The companies listed here are Cameron International (CAM), Oceaneering International Inc (OII), Transocean (RIG), Diamond Offshore (DO), and Amerada Hess (HES). Of all of them, CAM and RIG are those most closely related to the particular event, though it appears that CAM has been weathering the storm comparatively well when you look at RIG. RIG, as the owner of the rig (how's that for a great stock symbol by the way), has direct liability issues with the spill just as BP does. CAM is also potentially liable as they actually made the equipment that was supposed to close the well-head and stop this from occurring in the first place.

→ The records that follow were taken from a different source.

First-principles data

Sn2Au2InAg in #160 was studied in MACE-MPA-0 (machine-learned potential), where its ΔE_f equals -0.16 eV atom⁻¹.
InSrP in #156 was studied in r²SCAN, where its ΔE_f equals -0.83 eV atom⁻¹.
ordered Sb2S1.5Se0.5Te in #160 was studied in rVV10, where its ΔE_f equals -0.24 eV atom⁻¹.
Within HSE, ZnLiCsS2 in #119 (remark: doubtful: it includes the strain energy of another functional's geometry) is found to have a ΔE_f of -1.25 eV atom⁻¹.
In2MgCu2Se5 in #8 was studied in r²SCAN, where its ΔE_f equals -0.72 eV atom⁻¹.
Within PBEsol+D3(BJ), Na4Br3F in #221 is found to have a ΔE_f of -1.93 eV atom⁻¹.
NiRu2 in #189 was studied in LDA, where its ΔE_f equals 0.12 eV atom⁻¹.
TlHCl2 in #166 was studied in GGA-PBEsol, where its ΔE_f equals -0.76 eV atom⁻¹.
Compound & Space group & Method & C$_{44}$ [GPa] & Poisson's ratio (Hill) & Longitudinal acoustic velocity (polycrystalline average) [km s⁻¹] & Transverse sound velocity v$_{t}$ of the polycrystalline aggregate [km s⁻¹] & Elastic Debye temperature θ$_{D}$ [K] \\
\hline
rhombohedral LuAl$_{2}$GaO$_{6}$ & R3 & SevenNet-l3i5 (machine-learned potential) & 79.76 & 0.297 & 6.813 & 3.664 & 561.9 \\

Outside of BP, CAM, and RIG, the others might present some possibilities among the oil service companies. Of course, there are also BP's rivals such as ConocoPhillips (COP) and Chevron (CVX). The biggest risk to those two is easy to understand. If the Gulf is shuttered, less oil for them, and there will be greater capital expenditures on exploration and field development elsewhere in the future. If the Gulf is not completely shuttered, both COP and CVX look somewhat promising at this juncture.
Now, as for the variety of oil service companies mentioned here and also in this TheStreet.com article it is important to know exactly how these companies make their money, what their exposure to the Gulf is, etc. In terms of how they make their money, is it more reliant on new field development or is it more of a function of the output of current fields through contracts with the integrated oil companies? I have to confess, I am not too familiar with these arrangements. To boil down my previous knowledge on these companies to a simple statement: I knew they made money when oil went up and made less of it when oil went down. Circumstances such as this add complications and it is worth looking into it. I don't think that the market has priced many of these companies efficiently, particularly those with greater overseas exposure.
That being said, it is very important in this group that you know how the company makes its money. If it is more a function of global oil prices than new field development, that is worth noting. I simply am not familiar enough with them at this point to say which ones are good plays and which ones are not. I will take a stab at OII to see how reliant they are on the Gulf, what their contracts look like, and whatever else may be interesting. All of these companies have gotten slammed big time and there will be opportunities to be had. The question is where.